Dostoyevsky's Crime and Punishment is distilled in Darezhan Omirbaev's STUDENT

STUDENT is the first of Darezhan Omirbaev's films that TrustMovies has seen, but if it's a fair indication of this Kazakh film-maker's quality, little wonder this fellow's reputation is on the rise. An awfully lot happens in Fyodor Dostoyevsky's original novel Crime and Punishment, which forms the basis of Omirbaev's movie. The glory of the filmmaker's achievement is that, while he has shortened the story via less incidents and characters, he has man-aged to distill the novel wonderfully well without watering it down.

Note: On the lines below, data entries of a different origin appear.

Relaxed structures: P63/mmc Zr(0001) on P63/mmc TaS2(0001)

1 cell of Zr(0001) on 1 of TaS2(0001), with [1-210] along [11-20]; the film is strained by +2.6% and +2.6% in the plane and −1.7% along its normal. The learned potential PET-MAD placed the film on the substrate, for up to three pairs of terminations. DFT then relaxed up to 6 Å on each side of the interface, with the rest of the substrate held and the rest of the film rigid, and the same atoms of each slab alone.

The interface (4 S, 2 Ta and 5 Zr atoms), relaxed in r2SCAN+rVV10:
11
Lattice="3.322 0 0 -1.661 2.8769 0 0 0 34.56" pbc="T T F"
S -0.005 1.924 6.729
Ta -0.003 0.008 8.288
S -0.001 1.929 9.834
S 1.671 0.968 12.828
Ta 0.012 0.008 14.369
S 1.673 0.967 16.02
Zr 0.011 0.009 17.824
Zr 0.015 1.924 20.348
Zr 0.003 0.013 22.849
Zr 0.006 1.933 25.427
Zr -0.002 0.007 27.816

The slab of P63/mmc TaS2(0001) alone (4 S and 2 Ta atoms), relaxed in r2SCAN+rVV10:
6
Lattice="3.322 0 0 -1.661 2.8769 0 0 0 22.4" pbc="T T F"
S -0.005 1.924 6.612
Ta -0.003 0.008 8.171
S -0.001 1.929 9.717
S 1.662 0.969 12.684
Ta 0.013 0.004 14.233
S 1.662 0.969 15.79

The strained slab of P63/mmc Zr(0001) alone (5 Zr atoms), relaxed in r2SCAN+rVV10:
5
Lattice="3.322 0 0 -1.661 2.8769 0 0 0 23.04" pbc="T T F"
Zr 0.025 0 6.572
Zr 0.018 1.924 8.943
Zr 0.009 0.008 11.517
Zr 0.012 1.927 14.095
Zr 0.004 0.002 16.484
Relaxed surfaces of Hf7N8 (P-1)

Miller indices refer to the conventional cell with roughly a = 5.5 Å, b = 5.5 Å, c = 6.4 Å, alpha = 90.0°, beta = 73.1°, gamma = 80.3°. A slab's termination, or an adsorbate's site, needn't be the most stable one. Unless it was free, the lattice is the bulk crystal's, which may come from another functional.

A (212) slab (28 Hf and 32 N atoms), relaxed in RPBE:
60
Lattice="7.1853 0 0 -1.4071 11.5091 0 0 0 22.0242" pbc="T T F"
N 4.342 8.641 7.389
N 1.468 10.053 7.54
N 4.179 1.378 7.626
N 1.649 2.939 7.612
Hf 3.775 3.511 7.617
N 5.776 4.481 7.626
N 2.94 5.759 7.597
N 0.055 7.166 7.596
Hf 2.071 0.756 7.699
Hf 0.737 4.932 7.696
Hf 2.246 7.942 7.728
Hf 3.686 10.834 7.697
N -1.378 11.339 7.659
Hf 5.053 6.526 7.776
Hf -0.714 9.295 7.754
N 3.666 3.599 9.702
N 2.174 0.702 9.813
N 0.778 5.017 9.797
N 2.169 7.879 9.823
N -0.601 9.349 9.835
Hf 1.568 10.062 9.843
N 3.634 10.847 9.798
Hf 7.156 0.019 9.91
Hf 4.372 1.499 9.935
N 6.513 2.122 9.92
Hf 1.453 2.855 9.912
Hf 5.82 4.207 9.949
Hf 2.957 5.732 9.927
N 5.071 6.411 9.863
Hf -0.004 7.186 9.945
Hf 2.259 0.675 12.114
Hf 0.826 5.017 12.079
Hf 5.051 6.472 12.097
Hf 2.188 7.997 12.075
Hf -0.631 9.349 12.112
N 1.494 10.081 12.105
Hf 3.635 10.704 12.09
N 4.373 1.357 12.226
Hf 6.44 2.141 12.182
N 1.423 2.854 12.189
N 5.838 4.324 12.201
N 2.936 5.793 12.161
N 0.044 7.186 12.227
N -1.352 11.501 12.211
N 4.342 8.604 12.322
Hf 2.954 5.678 14.248
Hf 4.322 1.369 14.327
Hf 1.536 2.908 14.27
Hf 5.761 4.261 14.296
Hf 0.085 7.271 14.328
Hf -1.249 11.447 14.325
N 2.2 0.864 14.365
N 0.767 5.038 14.428
N 5.067 6.444 14.427
N 2.232 7.723 14.398
Hf 4.232 8.693 14.407
N -0.827 9.264 14.412
N 3.829 10.825 14.398
N 6.539 2.15 14.484
N 3.665 3.562 14.635

A (11-2) slab with N added as an adsorbate (28 Hf and 33 N atoms), relaxed in RPBE with the first 30 atoms held:
61
Lattice="7.1834 0 0 -1.4297 11.5273 0 0 0 22.0189" pbc="T T F"
N -0.677 9.369 6.162
N 2.162 0.723 6.324
N 6.453 2.121 6.315
N 3.616 3.432 6.34
N 0.539 4.965 6.341
N 3.629 10.776 6.337
Hf 4.343 1.409 6.384
Hf 1.466 2.955 6.422
Hf 5.613 4.421 6.434
N 5.184 6.557 6.404
N 2.156 8.083 6.416
Hf 0.102 7.224 6.468
Hf 4.325 8.577 6.499
Hf 1.416 10.083 6.527
Hf -1.403 11.448 6.5
N 4.333 1.418 8.463
N 1.431 2.858 8.543
N 5.734 4.345 8.546
N 0.019 0.051 8.583
Hf 0.832 5.029 8.561
Hf 5.032 6.497 8.648
N 0.032 7.133 8.551
N 4.285 8.616 8.583
N 1.514 10.121 8.604
Hf 2.171 0.714 8.697
Hf 6.441 2.189 8.682
Hf 3.559 3.615 8.665
N 2.91 5.767 8.706
Hf 2.125 7.871 8.683
Hf 3.684 10.8 8.698
Hf 1.504 2.915 10.829
N 0.711 5.034 10.804
Hf 4.351 8.593 10.846
Hf 1.464 10.082 10.811
Hf 5.703 11.514 10.813
N 2.112 0.666 10.916
N 6.532 2.18 10.937
Hf 5.774 4.314 10.882
Hf 0.054 7.182 10.874
N 3.615 10.745 10.922
N 3.6 3.651 10.962
Hf 2.82 5.776 10.993
N 5.086 6.453 10.99
N 2.175 7.944 11.005
N -0.705 9.378 11.047
Hf 2.198 0.689 12.99
Hf 6.516 2.225 13.021
Hf 3.556 3.463 13.04
Hf 3.604 10.875 13.006
N 1.476 2.703 13.102
N 5.618 4.236 13.124
N 2.976 5.738 13.093
N 4.376 8.75 13.138
Hf -0.721 9.389 13.129
N 0.004 0.031 13.17
Hf 5.163 6.388 13.207
N -0.013 7.371 13.182
Hf 2.177 7.852 13.216
N 1.475 10.056 13.198
N 4.301 1.419 13.348
N 3.31 6.366 14.357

Part of the mystery and achievement of Dostoyevsky is his creation of Raskolnikov, whose character and motives are both plain and obscure. Not everything can be explained, nor does it need to be. Real character is always part mystery. Omirbaev (shown at right -- who doubles as actor here, playing a film director of the film within the film) understands this and so manages the same complex achievement. While there is plenty of motive to be found in our student's environment -- beginning with the film he is working on as part of the crew, during which he observes another young crew member given a beating because he spilled tea on the sleazy "star" -- he is also clearly and profoundly ill at ease with society and himself.

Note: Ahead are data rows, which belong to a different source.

Relaxed structures: CaRhSi

Superlattices of CaRhSi and CaPtSi were built with (100) interfaces. Each has n planes of Rh and then n of Pt, and n was varied. Indices refer to the conventional cell of the ordered crystal (P4/nmm). Each stands free: its atoms and lattice relaxed, so the two kinds of layer share one in-plane lattice. The two pure crystals are given unstrained, in the same structure.

CaRhSi (P4/nmm), relaxed in r2SCAN (VASP):
{"group": "P4/nmm", "origin": 2, "cell": {"a": 4.114, "c": 6.947}, "sites": [["Ca", "2c", 0.25, 0.25, 0.6693], ["Rh", "2a", 0.25, 0.75, 0], ["Si", "2c", 0.25, 0.25, 0.1832]]}

CaRhSi (P4/nmm), relaxed in SG4 (VASP):
{"group": "P4/nmm", "origin": 2, "cell": {"a": 4.069, "c": 6.962}, "sites": [["Ca", "2c", 0.25, 0.25, 0.667], ["Rh", "2a", 0.25, 0.75, 0], ["Si", "2c", 0.25, 0.25, 0.1836]]}

CaRhSi (P4/nmm), relaxed in LAK (VASP):
{"group": "P4/nmm", "origin": 2, "cell": {"a": 4.155, "c": 6.901}, "sites": [["Ca", "2c", 0.25, 0.25, 0.6661], ["Rh", "2a", 0.25, 0.75, 0], ["Si", "2c", 0.25, 0.25, 0.1864]]}

Ca2PtRhSi2 (P-4m2), 1 + 1 superlattice, relaxed in PBEsol (VASP):
{"group": "P-4m2", "cell": {"a": 4.012, "c": 7.194}, "sites": [["Ca", "2g", 0, 0.5, 0.3353], ["Pt", "1a", 0, 0, 0], ["Rh", "1b", 0.5, 0.5, 0], ["Si", "2g", 0, 0.5, 0.8053]]}

Ca2PtRhSi2 (P-4m2), 1 + 1 superlattice, relaxed in SG4 (VASP):
{"group": "P-4m2", "cell": {"a": 4.006, "c": 7.221}, "sites": [["Ca", "2g", 0, 0.5, 0.3358], ["Pt", "1a", 0, 0, 0], ["Rh", "1b", 0.5, 0.5, 0], ["Si", "2g", 0, 0.5, 0.8061]]}

Ca2PtRhSi2 (P-4m2), 1 + 1 superlattice, relaxed in LAK (VASP):
{"group": "P-4m2", "cell": {"a": 4.082, "c": 7.213}, "sites": [["Ca", "2g", 0, 0.5, 0.3349], ["Pt", "1a", 0, 0, 0], ["Rh", "1b", 0.5, 0.5, 0], ["Si", "2g", 0, 0.5, 0.8054]]}

Ca2PtRhSi2 (P21/m), 2 + 2 superlattice, relaxed in PBEsol (VASP):
{"group": "P2_1/m", "cell": {"a": 7.189, "b": 4.013, "c": 8.033, "beta": 90.03}, "sites": [["Ca", "2e", 0.334, 0.25, 0.123], ["Ca", "2e", 0.336, 0.25, 0.6275], ["Pt", "2e", 0.0012, 0.25, 0.3767], ["Rh", "2e", 0.0007, 0.75, 0.1275], ["Si", "2e", 0.187, 0.75, 0.8796], ["Si", "2e", 0.2023, 0.75, 0.3709]]}

Ca2PtRhSi2 (P21/m), 2 + 2 superlattice, relaxed in SG4 (VASP):
{"group": "P2_1/m", "cell": {"a": 7.221, "b": 4.007, "c": 8.02, "beta": 90.02}, "sites": [["Ca", "2e", 0.3342, 0.25, 0.1229], ["Ca", "2e", 0.3364, 0.25, 0.6275], ["Pt", "2e", 0.0011, 0.25, 0.3768], ["Rh", "2e", 0.0008, 0.75, 0.1276], ["Si", "2e", 0.1863, 0.75, 0.8794], ["Si", "2e", 0.2011, 0.75, 0.3711]]}

CaPtSi (P4/nmm), relaxed in PBEsol (VASP):
{"group": "P4/nmm", "origin": 2, "cell": {"a": 4.22, "c": 6.717}, "sites": [["Ca", "2c", 0.25, 0.25, 0.6661], ["Pt", "2a", 0.25, 0.75, 0], ["Si", "2c", 0.25, 0.25, 0.1941]]}

CaPtSi (P4/nmm), relaxed in SG4 (VASP):
{"group": "P4/nmm", "origin": 2, "cell": {"a": 4.165, "c": 6.877}, "sites": [["Ca", "2c", 0.25, 0.25, 0.665], ["Pt", "2a", 0.25, 0.75, 0], ["Si", "2c", 0.25, 0.25, 0.1952]]}

CaPtSi (P4/nmm), relaxed in LAK (VASP):
{"group": "P4/nmm", "origin": 2, "cell": {"a": 4.323, "c": 6.654}, "sites": [["Ca", "2c", 0.25, 0.25, 0.666], ["Pt", "2a", 0.25, 0.75, 0], ["Si", "2c", 0.25, 0.25, 0.1896]]}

Kazakhstan today proves a near-perfect place to set a modern retelling of this tale, for evidently, its capital, Almaty, has become a paean to Capitalism run amok. Hearing a woman professor teach a class (below) on this subject is outright shocking, particularly given what us oldsters recall of the formerly Communist times. The prof's lecture is capped off perfectly with a statement from one of her students that brings everything immediately into perspective. There is also a scene involving a stalled car and a donkey that is simply staggering in its look at the "entitlement" of the fittest.

A poet appears, who takes our student back home with him to meet the family. The result is one of those weird acts of generosity that all of us are capable of at the odd time. After the student sees a local merchant refuse a poor old women any credit, he manages to get himself a black market gun (our kid has connections!). And yes, he uses it, as much, it seems, to allow him to understand of what he is capable, as for any sense of justice and righting wrongs.

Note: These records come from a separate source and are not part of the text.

Relaxed structures: Co2B

The outermost plane of B on both faces of a (101) film of Co2B was replaced by C, Al or P. The film has 15 atoms in its cell. They relaxed, at the in-plane lattice that an earlier step gave it.

A (101) film of Co2B, about 8 Å thick, spin-polarized, relaxed in PBEsol (VASP):
15
Lattice="4.0585 -0.0012 0 -1.0812 3.9118 0 0 0 19.8869" pbc="T T F"
Co 2.552 2.21 6.594
B 0.544 2.646 6.852
Co 0.602 0.583 7.045
Co 2.667 0.043 8.052
B 1.609 1.858 8.355
Co -0.418 2.354 8.637
Co 0.683 0.514 9.685
B 2.691 1.022 9.943
Co 1.655 2.863 10.202
Co -0.337 2.293 11.25
B 3.785 0.201 11.532
Co 1.754 0.738 11.835
Co 1.743 2.803 12.842
B -0.311 3.297 13.035
Co -0.185 1.205 13.292

A (101) film of Co2B, about 8 Å thick, with C for the outermost B, spin-polarized, relaxed in PBEsol (VASP):
15
Lattice="4.0585 -0.0012 0 -1.0812 3.9118 0 0 0 19.7436" pbc="T T F"
Co 2.504 2.29 6.547
C 0.399 2.695 6.805
Co 0.598 0.703 6.962
Co 2.616 0.004 7.945
B 1.673 1.811 8.365
Co -0.391 2.346 8.547
Co 0.672 0.501 9.616
B 2.676 1.002 9.872
Co 1.645 2.849 10.128
Co -0.352 2.317 11.197
B 3.722 0.25 11.379
Co 1.73 0.679 11.798
Co 1.86 2.832 12.781
C -0.225 3.171 12.939
Co -0.095 1.18 13.196

A (101) film of Co2B, about 8 Å thick, with P for the outermost B, spin-polarized, relaxed in PBEsol (VASP):
15
Lattice="4.0585 -0.0012 0 -1.0812 3.9118 0 0 0 19.7436" pbc="T T F"
P 0.474 2.82 6.274
Co 2.487 2.12 6.496
Co 0.547 0.675 6.97
Co 2.649 0.013 8.003
B 1.656 1.811 8.341
Co -0.397 2.372 8.541
Co 0.666 0.51 9.604
B 2.697 1.03 9.872
Co 1.656 2.846 10.14
Co -0.326 2.317 11.202
B 3.727 0.234 11.402
Co 1.73 0.713 11.741
Co 1.846 2.775 12.774
Co -0.254 1.118 13.247
P -0.125 3.276 13.469

Relaxed crystal structures

Ag2Ga2Se3S (C2), relaxed in r2SCAN+rVV10:
{"group": "C2", "cell": {"a": 12.194, "b": 6.014, "c": 5.828, "beta": 119.02}, "sites": [["Ag", "4c", 0.1095, 0, 0.8014], ["Ga", "4c", 0.126, 0.5075, 0.3746], ["Se", "2a", 0, 0.7379, 0], ["Se", "4c", 0.2369, 0.238, 0.2601], ["S", "2b", 0, 0.3174, 0.5]]}

Cu2In2Se3S (C2), relaxed in r2SCAN+rVV10:
{"group": "C2", "cell": {"a": 12.817, "b": 5.698, "c": 5.708, "beta": 116.39}, "sites": [["Cu", "4c", 0.118, 0, 0.8514], ["In", "4c", 0.1237, 0.4811, 0.3775], ["Se", "2a", 0, 0.7687, 0], ["Se", "4c", 0.2502, 0.2361, 0.2163], ["S", "2b", 0, 0.2148, 0.5]]}

Ag2Al2Se3S (C2), relaxed in r2SCAN+rVV10:
{"group": "C2", "cell": {"a": 12.163, "b": 5.989, "c": 5.824, "beta": 118.87}, "sites": [["Ag", "4c", 0.1112, 0, 0.8124], ["Al", "4c", 0.1249, 0.5022, 0.3762], ["Se", "2a", 0, 0.7265, 0], ["Se", "4c", 0.239, 0.2373, 0.2682], ["S", "2b", 0, 0.3156, 0.5]]}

We don't see the killings, which take place behind a closed door. The film is certainly shot on-the-cheap and is simply done, yet is it neither simple nor simplistic. Along the way television images consistently show us nature documentaries offering the survival-of-the-fittest theme. When, well into things, we visit another class in Kazakh, in which the teacher offers Lao-Tze philosophy so different from what we earlier heard, the effect lifts a load from our heart and mind.

Yes, we have the parental visit, with kid sister in tow, and the love object, whose purse our anti-hero manages to retrieve (above) at some physical cost after a robbery. All this is given us in quick strokes, with a minimum of dialog, yet the effect is deeply felt, both by the participants and us viewers. Omirbaev has an amazing penchant for making the tiny moment resonate. Don't blink. One of the most beautiful of these comes at a moment when our hero is undecided about entering or leaving a particular place and looks across to the face of his girl. Again, this is so quick, so barely there, and so profound.

We're never quite able to say exactly why our boy is adrift, depressed, cut off from social life. No theory fits exactly, and the mix of causes remains always just an educated guess. That is one of the things that makes Dostoyevsky resonate, and it works in this film, as well -- giving us, despite all that has gone before, an ending that is somehow quietly joyous.

Student, in Kazakh and Russian with English subtitles, which opens for a week's run tomorrow, Friday, May 31, at New York City's Anthology Film Archives, is co-presented by AFA and the Global Film Initiative and is part of the Global Lens 2013 film series.